The debt ceiling was originally a fix made during World War I that enabled bonds to be issued without requiring repeated congressional approvals. But in an era of polarization and rising debt loads, the limit has been transformed into a political bludgeon. It does not reflect the actual capacity of the federal government to borrow, simply how much it is legally able to do so without congressional signoff.
In order to keep the government open, the Treasury Department on Thursday was making a series of accounting maneuvers that would put a hold on contributions and investment redemptions for government workers’ retirement and health care funds, giving the government enough financial space to handle its day-to-day expenses until roughly June.
What happens if these measures are exhausted without a debt limit deal is unknown. A prolonged default could be devastating, with crashing markets and panic-driven layoffs if confidence evaporated in a cornerstone of the global economy, the U.S. Treasury note.
Analysts at Bank of America cautioned in a report last week that “there is a high degree of uncertainty about the speed and magnitude of the damage the U.S. economy would incur.”
The underlying challenge is that the government would have to balance its books on a daily basis if it lacks the ability to issue debt.
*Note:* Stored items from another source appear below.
H 7.022 10.172 18.532
H 2.905 1.2 18.575
H 8.9 3.152 18.617
H -0.485 6.042 18.884
H -3.238 10.316 18.943
C -4.204 10.844 18.97
H -0.832 3.671 19.06
H 1.822 2.304 19.436
C 0.398 0.026 20.415
H 11.409 0.548 20.458
H 1.146 0.644 20.912
H 7.295 10.213 20.983

A slab (C6H26HfN2O78Zr36), relaxed in r2SCAN+rVV10 with the first 45 atoms held:
149
Lattice="11.9703 0 0 -4.9808 11.1149 0 0 0 27.5" pbc="T T F"
H 0.136 2.003 6.001
H 6.455 5.707 6.001
H 0.808 9.414 6
H 7.439 2.71 6.131
H 1.79 6.416 6.131
H -3.862 10.115 6.135
O -0.314 2.757 6.399
O 6.005 6.461 6.4
O 0.357 10.167 6.4
O 7.946 3.331 6.665
O 2.297 7.037 6.664
O -3.355 10.739 6.665
O 10.665 0.424 7.316
O 5.014 4.129 7.315
O -0.636 7.834 7.316
O 4.15 0.677 7.63
O 8.146 0.699 7.563
Zr 9.684 2.355 7.648
O -1.501 4.382 7.631
O 2.496 4.404 7.561
Zr 4.033 6.059 7.648
O -3.154 8.109 7.562
O 4.819 8.087 7.63
Zr -1.617 9.764 7.648
Zr 3.741 2.632 8.046
Zr -1.91 6.337 8.046
Zr 4.411 10.042 8.046
Zr 6.226 0.108 8.101
Zr 0.575 3.813 8.1
Zr 6.894 7.518 8.101
O 1.75 2.014 8.175
O 8.07 5.719 8.178
O 2.42 9.424 8.178
Zr 0.501 0.4 8.405
Zr 6.821 4.106 8.405
Zr 1.17 7.811 8.405
O 5.89 2.14 8.743
O 0.24 5.845 8.743
O 6.559 9.55 8.743
O -0.659 2.231 9.026
O 5.661 5.936 9.027
O 0.01 9.641 9.027
O 8.57 3.07 9.241
O 2.919 6.775 9.241
O -2.731 10.48 9.24
O 3.79 3.015 9.98
O -1.858 6.707 9.992
O 4.474 10.429 9.989
O 6.684 0.189 10.312
O 1.023 3.907 10.302
O 7.359 7.586 10.329
O 0.237 0.31 10.543
O 6.574 4.025 10.545
O 0.912 7.726 10.544
Zr 5.553 2.034 10.839
Zr -0.093 5.735 10.842
Zr 6.237 9.431 10.845
O 4.247 0.471 11.033
O -1.415 4.169 11.033
O 4.924 7.87 11.019
Zr -0.261 2.332 11.148
Zr 6.036 6.029 11.178
Zr 0.383 9.746 11.164
Zr 8.627 3.537 11.292
Zr 2.971 7.263 11.254
Zr -2.688 10.986 11.274
O 4.083 5.444 11.401
O -1.573 9.134 11.408
O 9.757 1.722 11.461
Zr 8.43 0.155 11.576
Zr 2.762 3.864 11.578
Zr -2.874 7.566 11.59
O 1.776 1.888 11.872
O 8.112 5.538 11.938
O 2.46 9.295 11.885
O 7.29 1.987 12.085
O 1.645 5.706 12.107
O -4.002 9.403 12.112
O 4.555 2.973 12.406
O -1.097 6.609 12.442
O 5.214 10.266 12.445
O -0.202 2.905 13.141
O 6.091 6.487 13.211
O 0.423 10.156 13.18
O 3.333 7.358 13.388
O -2.312 11.062 13.396
O 8.928 3.583 13.568
O 8.157 0.074 13.693
O 2.454 3.777 13.682
O -3.216 7.461 13.693
Zr 2.171 9.206 14.016
Zr 1.461 1.848 14.133
Zr 7.848 5.452 14.072
O 0.246 0.157 14.229
Zr 7.606 2.02 14.338
Zr 2.163 5.821 14.323
O 0.953 7.62 14.339
Zr -3.525 9.504 14.305
Zr 4.538 3.26 14.361
Zr -1.06 7.007 14.374
Zr 5.3 10.608 14.388
O 5.671 1.432 14.464
O 6.573 3.859 14.507
Zr -1.09 3.673 14.782
O 4.186 5.244 14.796
O 0.217 5.275 14.824
Zr 4.971 7.232 14.792
O -1.48 8.933 14.818
Zr -0.716 10.972 14.759
O 6.509 8.903 14.865
O 9.858 1.564 15.024
O -2.31 5.497 15.118
O 3.998 9.147 15.071
O 3.306 1.794 15.165
O 0.383 2.582 15.638
O 1.106 10.126 15.74
O 6.72 6.326 15.791
O -2.649 10.577 16.024
O 3.034 6.858 16.053
H 1.603 10.858 16.142
H 7.229 7.012 16.236
H 1.922 0.245 16.408
O 7.627 1.622 16.43
H 2.574 7.623 16.417
Hf 9.444 1.581 16.937
H 8.113 4.26 16.957
N 10.061 3.53 17.355
H 0.079 0.804 17.525
H 3.608 9.599 17.537
H 7.206 10.16 17.498
H 9.212 5.438 17.632
H 5.173 8.809 17.598
N 5.221 10.904 17.576
C 8.903 4.39 17.701
H -0.443 5.015 17.713
H 0.145 3.355 17.79
C 6.637 10.992 17.932
C -0.698 3.997 18.038
C 4.596 9.658 17.999
H 6.806 10.995 19.014
H 7.907 3.078 19.116
H -0.83 4.021 19.125
C 8.322 4.092 19.078
H 7.501 4.777 19.299
C 4.467 9.511 19.51
H 3.963 8.573 19.751
H 9.064 4.19 19.871
H 3.878 10.331 19.928
H 5.438 9.501 20.006

Mg -4.207 -0.004 12.603
O -2.104 -0.005 12.607
Mg -6.303 2.084 12.557
O -4.183 2.089 12.587
Mg -2.104 2.091 12.598
Mg -4.197 4.188 12.615
O -2.117 4.18 12.616
Mg -2.088 6.319 12.612
O -6.303 2.091 14.493
Mg -4.213 2.094 14.725
O -4.202 4.2 14.71

A periodic cell (AgMg38O39, charge +3), relaxed in DD-RSH-CAM:
78
Lattice="-6.306 4.204 6.306 -6.306 -6.306 4.204 6.306 4.204 6.306" pbc="T T T"
O 0.001 0.002 1.962
O -2.09 -2.087 2.083
Mg -2.156 0.002 2.151
Mg -4.148 -4.154 4.197
O -4.222 -2.105 4.199
Mg -2.106 -2.098 4.19
Mg -4.198 0.009 4.206
O -2.083 -0.001 4.199
O -4.215 2.115 4.215
Mg -2.101 2.1 4.202
O 0.001 2.079 4.197
Mg 2.103 2.1 4.202
Mg 0 0.011 4.297
O -4.215 -4.22 6.286
O -6.305 -2.126 6.278
Mg -4.197 -2.115 6.295
O -2.081 -2.105 6.304
Mg -6.306 -0.099 6.315
O -4.223 -0.001 6.302
Mg -2.107 -0.008 6.311
O 0.001 -0.026 6.323
Mg -4.148 2.048 6.304
O -2.103 2.115 6.306
Mg 0.001 2.098 6.306
O 2.105 2.115 6.306
O -6.305 2.237 6.305
O -4.336 4.202 6.302
Mg -2.001 4.202 6.301
O 0.002 4.202 6.302
Mg 2.005 4.202 6.301
O 4.34 4.202 6.302
Mg -6.305 -4.159 6.352
O -8.409 -2.108 8.419
Mg -6.305 -2.11 8.402
O -4.201 -2.108 8.419
Mg -2.156 -2.107 8.352
Mg -8.406 -0.003 8.404
O -6.304 0 8.38
Mg -4.202 -0.004 8.404
O -2.088 -0.017 8.417
Mg 0.002 0.047 8.357
O -4.217 2.116 8.39
Mg -2.103 2.102 8.404
O 0 2.097 8.426
Mg 2.102 2.103 8.404
O -2.103 4.207 8.388
Mg 0.001 4.207 8.407
O 2.105 4.207 8.388
Mg -6.306 2.05 8.45
Mg -4.147 4.205 8.457
O 0.001 -0.136 10.503
O -8.409 -0.018 10.501
Mg -6.305 0 10.5
O -4.202 -0.018 10.502
Mg -2.156 0.05 10.503
O -6.304 2.124 10.483
Mg -4.196 2.106 10.496
O -2.08 2.098 10.505
Mg 0.002 2.2 10.492
O -4.223 4.203 10.504
Mg -2.107 4.212 10.512
O 0 4.225 10.53
O -2.089 6.318 10.521
Mg 0.001 6.258 10.455
Mg -6.305 2.087 12.507
Mg -8.407 -0.002 12.606
O -6.305 0.019 12.609
Mg -4.203 -0.002 12.606
O -2.089 -0.016 12.592
O -4.222 2.099 12.61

If the government cannot issue debt, it would have to impose cuts equal in size on an annual basis to 5% of the total U.S. economy. Analysts say their baseline case is that the U.S. avoids default.
Still, if past debt ceiling showdowns such as the one that occurred in 2011 are any guide, Washington may be in a nervous state of suspended animation with little progress until the “X-date,” the deadline when the Treasury’s “extraordinary measures” are depleted.
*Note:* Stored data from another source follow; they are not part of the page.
Relaxed structures from a DFT study of these cases:
- a 2-atom Re cluster on bare α-Al2O3(0001)
- a single Re adatom on bare α-Al2O3(0001)
- a 3-atom Re cluster on bare α-Al2O3(0001)
- a 4-atom Re cluster on bare α-Al2O3(0001)
- a 5-atom Re cluster on bare α-Al2O3(0001)
- a 6-atom Re cluster on bare α-Al2O3(0001)

They can include metastable forms and reference structures, such as a clean host or a free molecule. Learned potentials proposed many of the starting structures, and made any amorphous part.

A slab (Al56O84Re5, net moment 1 μB), relaxed in PBEsol with the first 35 atoms held:
145
Lattice="12.5758 0 0 -6.2879 10.891 0 0 0 25.3" pbc="T T F"
Al 0.001 0 2
Al 8.085 1.556 2
Al 3.594 3.112 2
Al -0.897 4.668 2
Al 7.187 6.224 2
Al 2.696 7.78 2
Al -1.796 9.336 2
O 11.002 0.59 2.137
O 1.299 1.069 2.137
O 3.871 1.453 2.137
O 6.511 2.146 2.137
O 9.383 2.625 2.137
O -0.621 3.009 2.137
O 2.019 3.702 2.137
O 4.892 4.181 2.137
O 7.464 4.565 2.137
O -2.472 5.258 2.137
O 0.401 5.737 2.137
O 2.972 6.121 2.137
O 5.612 6.814 2.137
O -4.091 7.293 2.137
O -1.519 7.677 2.137
O 1.121 8.369 2.137
O 3.994 8.848 2.137
O 6.565 9.233 2.137
O -3.37 9.925 2.137
O -0.498 10.404 2.137
O 2.074 10.789 2.137
Al 5.39 1.038 3.002
Al 0.899 2.593 3.002
Al 8.984 4.149 3.002
Al 4.492 5.705 3.002
Al 0.001 7.261 3.002
Al -4.49 8.817 3.002
Al 3.594 10.373 3.002
Al 2.697 0.521 3.296
Al 10.778 2.072 3.286
Al 6.289 3.633 3.296
Al 1.802 5.183 3.295
Al -2.699 6.744 3.297
Al 5.39 8.296 3.296
Al 0.902 9.856 3.298
O 4.272 0.068 4.294
O 6.782 0.554 4.286
O 9.587 0.92 4.274
O -0.211 1.624 4.277
O 2.302 2.123 4.295
O 5.101 2.493 4.293
O 7.859 3.178 4.277
O 10.379 3.67 4.273
O 0.616 4.064 4.288
O 3.377 4.735 4.29
O 5.887 5.231 4.286
O 8.698 5.607 4.29
O -1.103 6.295 4.294
O 1.405 6.787 4.309
O 4.207 7.153 4.288
O 6.98 7.84 4.293
O -3.067 8.334 4.314
O -0.288 8.712 4.31
O 2.466 9.385 4.309
O 4.993 9.88 4.279
O -4.764 10.26 4.286
Al 8.073 1.55 5.163
Al 3.599 3.127 5.198
Al -0.915 4.666 5.155
Al 7.179 6.221 5.199
Al 2.721 7.764 5.22
Al -1.79 9.363 5.212
Al -6.281 10.883 5.154
Al 5.383 1.049 5.607
Al 0.931 2.593 5.615
Al 8.957 4.17 5.618
Al 4.499 5.706 5.603
Al 0.016 7.263 5.552
Al -4.484 8.802 5.607
Al 3.572 10.348 5.618
O 11.191 0.472 6.411
O 9.183 2.503 6.405
O -0.602 3.251 6.43
O 8.369 0.122 6.509
O 1.102 0.955 6.472
O 3.866 1.667 6.496
O 6.675 2.04 6.493
O 2.186 3.619 6.504
O 4.698 4.098 6.515
O 7.445 4.788 6.467
O -2.278 5.138 6.472
O 2.998 6.324 6.519
O 5.777 6.706 6.51
O 8.314 7.193 6.512
O 3.792 8.732 6.494
O 6.574 9.429 6.492
O -3.186 9.793 6.516
O -0.685 10.324 6.511
O 0.229 5.674 6.565
O -1.429 7.822 6.603
O 1.26 8.243 6.572
Al 10.778 2.074 7.196
Al 2.673 0.54 7.508
Al 6.306 3.64 7.515
Al 1.816 5.19 7.531
Al 5.375 8.305 7.516
Al -2.72 6.684 7.567
Al 0.933 9.897 7.574
Si 5.529 1.293 7.033
Si -0.238 4.605 7.001
Si 3.601 4.592 7.003
Si 7.459 4.612 7.033
Si 5.523 7.946 7.032
Si 9.387 7.929 6.97
Si -0.23 11.267 7.013
Si 3.591 11.277 6.964
Si 7.418 11.27 6.97
Si 1.685 1.272 7.085
Si 9.349 1.283 7.08
Si 1.689 10.13 7.703
Si 9.357 10.165 7.702
Si 1.663 3.512 7.84
Si 5.546 3.513 7.842
Si 9.371 3.5 7.844
Si -0.232 6.818 7.759
Si 3.609 6.797 7.802
Si 7.447 6.832 7.787
Si 5.5 10.178 7.791
Si -0.259 13.511 7.827
Si 3.622 13.477 7.785
Si 7.414 13.487 7.846
Si 1.68 10.16 10.021
Si 9.347 10.171 10.028
Si -0.24 6.811 10.114
Si 7.421 6.823 10.14
Si 3.629 13.468 10.117
Si 1.637 3.526 10.217
Si 5.574 3.519 10.228
Si 9.345 3.484 10.22
Si 3.622 6.776 10.179
Si 5.49 10.177 10.15
Si -0.263 13.549 10.195
Si 7.398 13.483 10.24
Si -0.261 9.071 10.721
Si 3.609 2.374 10.795
Si 3.549 9.019 10.834
Si 7.439 9.059 10.832
Si 1.684 12.379 10.827
Si 9.351 5.732 10.894
Si 9.366 12.364 10.867
Si 1.672 5.755 11.026
Si -0.292 2.444 11.1
Si 7.449 2.352 11.134
Si 5.553 5.724 11.114
Si 5.468 12.353 11.081
Si -0.3 9.086 13.012
Si 3.589 2.394 13.083
Si 9.342 5.806 13.225
Si 3.452 9.049 13.151
Si 7.383 9.084 13.152
Si 9.357 12.347 13.19
Si 1.642 12.433 13.151
Si 1.745 5.82 13.428
Si -0.323 2.574 13.538
Si 5.383 12.314 13.508
Si 7.47 2.325 13.606
Si 5.598 5.75 13.571
Si 1.638 1.346 13.916
Si 9.343 8.052 13.89
Si -0.229 11.265 13.882
Si 5.415 8.112 14.008
Si 7.429 11.249 14.006
Si 3.633 4.519 14.091
Si 1.501 8.081 14.101
Si 5.327 1.226 14.219
Si 3.354 11.14 14.15
Si 9.516 1.064 14.281
Si -0.277 5.038 14.254
Si 7.631 4.65 14.386
H 7.613 11.042 15.475
N 1.959 1.393 15.613
N 9.648 8.228 15.613
N 5.351 8.74 15.629
N 0.111 11.26 15.628
N 3.523 3.903 15.701
H 7.239 2.092 15.772
N 1.001 8.457 15.833
N 2.947 10.494 15.805
N -0.581 5.863 15.888
N 9.812 13.62 15.869
N 4.789 1.233 15.951
H 9.34 9.126 15.979
Si 3.333 2.214 16.134
N 8.087 4.729 16.107
H 6.121 8.44 16.222
H 1.465 0.835 16.31
Si -0.458 7.629 16.344
Si 1.283 10.151 16.335
Si 4.237 9.601 16.609
Si 9.71 4.988 16.743
Si 10.919 12.423 16.663
N 7.209 2.144 16.792
H -0.281 3.151 16.804
N 10.343 3.416 17.113
Si 5.95 1.046 17.223
N 7.013 12.937 17.218
Si 8.723 13.381 17.192
Si 7.098 3.822 17.307
Si 3.976 4.289 17.346
H 3.144 7.685 17.524
H 3.381 12.429 17.529
N 5.581 4.375 17.643
H 8.154 7.844 17.554
N 5.11 10.619 17.676
N 9.624 11.914 17.667
N 0.577 13.133 17.737
N 3.108 2.711 17.76
H 1.99 5.411 17.78
N 3.597 8.551 17.791
N 0.95 10.479 18.043
Si 6.553 11.464 18.031
N 10.808 8.181 18.079
H 0.181 0.601 18.22
N 2.917 5.392 18.194
N 9.529 5.811 18.249
Si 9.242 7.447 18.438
N 9.316 1.014 18.497
Si 9.643 2.682 18.47
N 7.793 10.326 18.51
N 3.145 12.311 18.514
N 8.125 3.557 18.719
N 5.098 1.244 18.849
Si 1.468 12.036 18.751
H 10.093 5.421 18.996
Si 3.567 1.885 19.069
Si 0.043 9.401 19.054
Si 9.18 11.197 19.124
Si 4.362 11.238 19.176
Si 4.365 8.483 19.313
H 7.164 0.935 19.427
N 6.045 8.14 19.412
N 5.853 12.021 19.498
H -0.019 3.528 19.623
Si 7.287 9.254 19.694
N -0.666 2.761 19.777
Si 8.501 0.577 19.923
Si 2.976 5.73 19.872
N 8.411 7.778 20.02
N 10.277 10.166 20.011
Si 5.554 13.531 20.15
H 1.594 1.782 20.235
Si 7.646 4.187 20.201
N 3.608 7.271 20.171
N 6.465 5.437 20.311
N 4.036 9.925 20.265
N 8.496 12.27 20.318
N 1.133 9.148 20.382
N 2.569 2.003 20.452
Si 6.755 7.035 20.509
N 1.414 12.132 20.491
N 1.446 6.265 20.643
N 3.765 4.441 20.799
Si 2.131 7.857 20.887
H 9 7.902 20.854
N 9.159 4.463 20.99
N 8.87 1.677 21.165
Si 9.974 2.931 21.214
N 6.6 3.252 21.244
N 7.137 9.917 21.23
N 4.253 13.012 21.214
Si 5.427 4.508 21.377
Si 1.317 10.646 21.409
N 6.45 0.64 21.529
Si 2.723 3.307 21.629
Si 7.681 11.511 21.732
Si 10.189 10.095 21.791
Si 2.66 12.758 21.757
Si 7.386 1.945 21.996
N 1.13 3.963 22.007
Si 3.718 9.828 22.046
Si 0.92 5.652 22.139
N 6.545 7.345 22.202
N 2.686 8.466 22.398
N 2.686 11.119 22.389
Si 9.54 5.026 22.513
N 0.098 10.517 22.541
Si 6.533 8.979 22.569
N 9.063 11.116 22.604
Si 5.364 13.161 22.566
N -0.676 6.083 22.659
N 9.639 8.644 22.762
N 10.197 3.338 23.029
N 5.303 5.017 23.038
N 6.471 11.929 22.981
N 3.427 2.821 23.112
N 5.032 9.617 23.058
N 0.867 1.599 23.288
N 8.21 5.524 23.349
H 2.866 5.766 23.297
Si 0.435 3.233 23.398
N 1.919 6.106 23.456
Si 6.582 6.116 23.47
Si 2.721 1.146 23.61
N 7.733 1.916 23.657
Si 10.565 7.469 23.693
Si 8.879 9.867 23.794
N 4.779 0.629 23.91
Si 2.073 7.766 23.86
Si 4.464 3.853 24.096
N 7.244 9.538 24.085
Si 5.922 10.699 24.076
N 0.459 8.289 24.158
Si 0.159 10.013 24.196
Si 6.205 1.444 24.542
Si 9.171 2.559 24.458
N 10.132 10.161 24.912
Si 0.51 1.559 24.971
N 5.627 2.96 24.967
Si 8.495 5.698 25.041
H 1.961 11.326 24.971
N 0.614 3.378 25.126
H 3.956 8.375 25.072
H 6.398 3.578 25.212
N 6.865 6.429 25.199
N 9.779 6.893 25.166
N 3.064 7.919 25.234
H 4.785 12.249 25.176
N 2.1 0.857 25.304
N 10.284 1.37 25.3
N 1.095 10.903 25.281
H 10.049 11.085 25.319
N 3.837 4.646 25.449
H 3.192 5.42 25.381
N 5.029 11.273 25.384
N 8.755 3.988 25.464
H 7.519 13.157 25.527
N 6.948 13.949 25.788
H 8.132 11.256 25.851

A periodic cell (H25N82Si172, net moment 1 μB), relaxed in r2SCAN:
279
Lattice="11.5491 0 0 0 13.3358 0 -0.9832 0.6514 26.3475" pbc="T T T"
Si 1.624 3.332 0.486
Si 7.452 6.465 0.453
Si 11.18 6.677 0.488
Si 3.658 6.955 0.596
Si 3.511 0.119 0.659
Si 11.221 0.257 0.662
Si 5.288 3.572 0.698
Si 1.777 10.171 0.68
Si 5.695 10.179 0.735
Si 9.409 3.322 0.883
Si 9.314 10.203 0.94
Si 7.481 0.142 1.124
Si 1.686 5.663 1.148
Si 11.322 8.981 1.292
Si 7.478 8.811 1.391
Si 3.509 2.312 1.514
Si 7.303 2.453 1.539
Si 9.356 5.606 1.545
Si 5.464 5.735 1.519
Si 3.682 9.107 1.501
Si 1.588 12.386 1.466
Si 5.465 12.374 1.551
Si 11.347 2.35 1.675
Si 9.435 12.398 1.776
Si 1.693 5.67 3.642
Si 11.331 8.998 3.729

Unlike the 2011 showdown, the Federal Reserve is actively raising interest rates to lower inflation and is rolling off its own holdings of U.S. debt, meaning that recession fears are already elevated among consumers, businesses and investors.
Biden administration officials have said they will not prioritize payments to bondholders if the country passes the “X-date” without an agreement. Over the years, officials have studied this emergency option, which Treasury officials across administration have said is unworkable because of the government’s payments system.
“To some extent, the ‘extraordinary measures’ are the backup plan, and once those are exhausted the next step is a major question mark,” economists at Wells Fargo wrote in a Thursday analysis.